If the townspeople knew anything, they weren't telling him. He put out a reward for information, but had no takers. Even Bermuda's government was lackluster in its response. “There was an investigation and a committee of parliament, but it just didn't go anywhere,” says Spurling. “I think they had to show outrage, but by and large most were secretly quite happy with the deal Tucker made.”

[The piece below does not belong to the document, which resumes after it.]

0.7479, 0.2178, 0.5725], ["Hf", 0.297, 0.6409, 0.8301], ["O", 0.7541, 0.0405, 0.6396], ["O", 0.2849, 0.4811, 0.8641], ["O", 0.7608, 0.501, 0.6647]]}, "structure_after_r2scan": {"lattice_angstrom": [[10.88, 0.0, 0.0], [0.0, 10.88, 0.0], [0.0, 0.0, 29.892]], "sites_fractional": [["Si", 0.9688, 0.9759, 0.4515], ["Si", 0.2514, 0.2817, 0.4613], ["Si", 0.0258, 0.5226, 0.4521], ["Si", 0.2275, 0.7343, 0.45], ["Si", 0.5424, 0.0328, 0.4659], ["Si", 0.7529, 0.2328, 0.4492], ["Si", 0.4764, 0.47, 0.4581], ["Si", 0.755, 0.7762, 0.4566], ["Si", 0.1261, 0.3773, 0.4078], ["Si", 0.3722, 0.1257, 0.422], ["Si", 0.1188, 0.8755, 0.4078], ["Si", 0.3788, 0.6222, 0.4117], ["Si", 0.6247, 0.3741, 0.4115], ["Si", 0.8763, 0.1183, 0.4034], ["Si", 0.6204, 0.8852, 0.4116], ["Si", 0.8672, 0.6269, 0.4136], ["Si", 0.0024, 0.2506, 0.3628], ["Si", 0.2535, 0.004, 0.3675], ["Si", 0.9943, 0.7467, 0.3641], ["Si", 0.2534, 0.5027, 0.3634], ["Si", 0.4962, 0.2451, 0.3675], ["Si", 0.7454, 0.9964, 0.3617], ["Si", 0.5003, 0.7516, 0.3658], ["Si", 0.7483, 0.5004, 0.3655], ["Si", 0.125, 0.125, 0.3185], ["Si", 0.375, 0.375, 0.3185], ["Si", 0.125, 0.625, 0.3185], ["Si", 0.375, 0.875, 0.3185], ["Si", 0.625, 0.125, 0.3185], ["Si", 0.875, 0.375, 0.3185], ["Si", 0.625, 0.625, 0.3185], ["Si", 0.875, 0.875, 0.3185], ["Si", 0.0, 0.0, 0.273], ["Si", 0.25, 0.25, 0.273], ["Si", 0.0, 0.5, 0.273], ["Si", 0.25, 0.75, 0.273], ["Si", 0.5, 0.0, 0.273], ["Si", 0.75, 0.25, 0.273], ["Si", 0.5, 0.5, 0.273], ["Si", 0.75, 0.75, 0.273], ["Si", 0.125, 0.375, 0.2275], ["Si", 0.375, 0.125, 0.2275], ["Si", 0.125, 0.875, 0.2275], ["Si", 0.375, 0.625, 0.2275], ["Si", 0.625, 0.375, 0.2275], ["Si", 0.875, 0.125, 0.2275], ["Si", 0.625, 0.875, 0.2275], ["Si", 0.875, 0.625, 0.2275], ["Si", 0.0, 0.25, 0.182], ["Si", 0.25, 0.0, 0.182], ["Si", 0.0, 0.75, 0.182], ["Si", 0.25, 0.5, 0.182], ["Si", 0.5, 0.25, 0.182], ["Si", 0.75, 0.0, 0.182], ["Si", 0.5, 0.75, 0.182], ["Si", 0.75, 0.5, 0.182], ["Si", 0.125, 0.125, 0.1365], ["Si", 0.375, 0.375, 0.1365], ["Si", 0.125, 0.625, 0.1365], ["Si", 0.375, 0.875, 0.1365], ["Si", 0.625, 0.125, 0.1365], ["Si", 0.875, 0.375, 0.1365], ["Si", 0.625, 0.625, 0.1365], ["Si", 0.875, 0.875, 0.1365], ["Si", 0.9982, 0.9976, 0.0906], ["Si", 0.2525, 0.2522, 0.0913], ["Si", 0.9989, 0.4988, 0.0901], ["Si", 0.2529, 0.7503, 0.0904], ["Si", 0.5023, 0.9953, 0.0909], ["Si", 0.7528, 0.2501, 0.0888], ["Si", 0.4988, 0.4993, 0.0888], ["Si", 0.7513, 0.7517, 0.0902], ["Si", 0.1287, 0.3761, 0.0446], ["Si", 0.3797, 0.1255, 0.0474], ["Si", 0.1205, 0.8692, 0.0458], ["Si", 0.3783, 0.6311, 0.0422], ["Si", 0.6259,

No one was convicted, not even Tucker, says Diana Chudleigh, the historian who authored the most recent guidebook on Tucker's house, now a museum. Making good on their word, the American colonies allowed trade with Bermuda to continue for years. Bruere considered the Bermudans treasonous for trading with the Americans, and from 1778 to his death in 1780 he commissioned Loyalist privateers to raid American trade ships between the Colonies and Bermuda. Trade continued, though, for years after his death, until the ever-increasing number of privateers finally choked it to a halt in the later years of the war. Even Tucker gave up trading with the colonies, as unarmed merchants couldn't compete against government-sanctioned raiders.
As for Bermuda's gunpowder, enough of it eventually made its way to Washington's men at Boston. The British, unable to hold their position, evacuated the city in March of 1776. The Bermudan gunpowder supply lasted through the end of that campaign and into June, when it was used to defend Charleston from British invasion, according to Spurling. A port vital to the American war effort, losing Charleston could have choked the rebellion into submission. Outmanned five-to-one, American defenders fought off nine British warships. The British wouldn't try again for four years, all because a Bermudan governor left a storehouse unguarded, because who would ever dare try to heist so much gunpowder from a town in the middle of an ocean?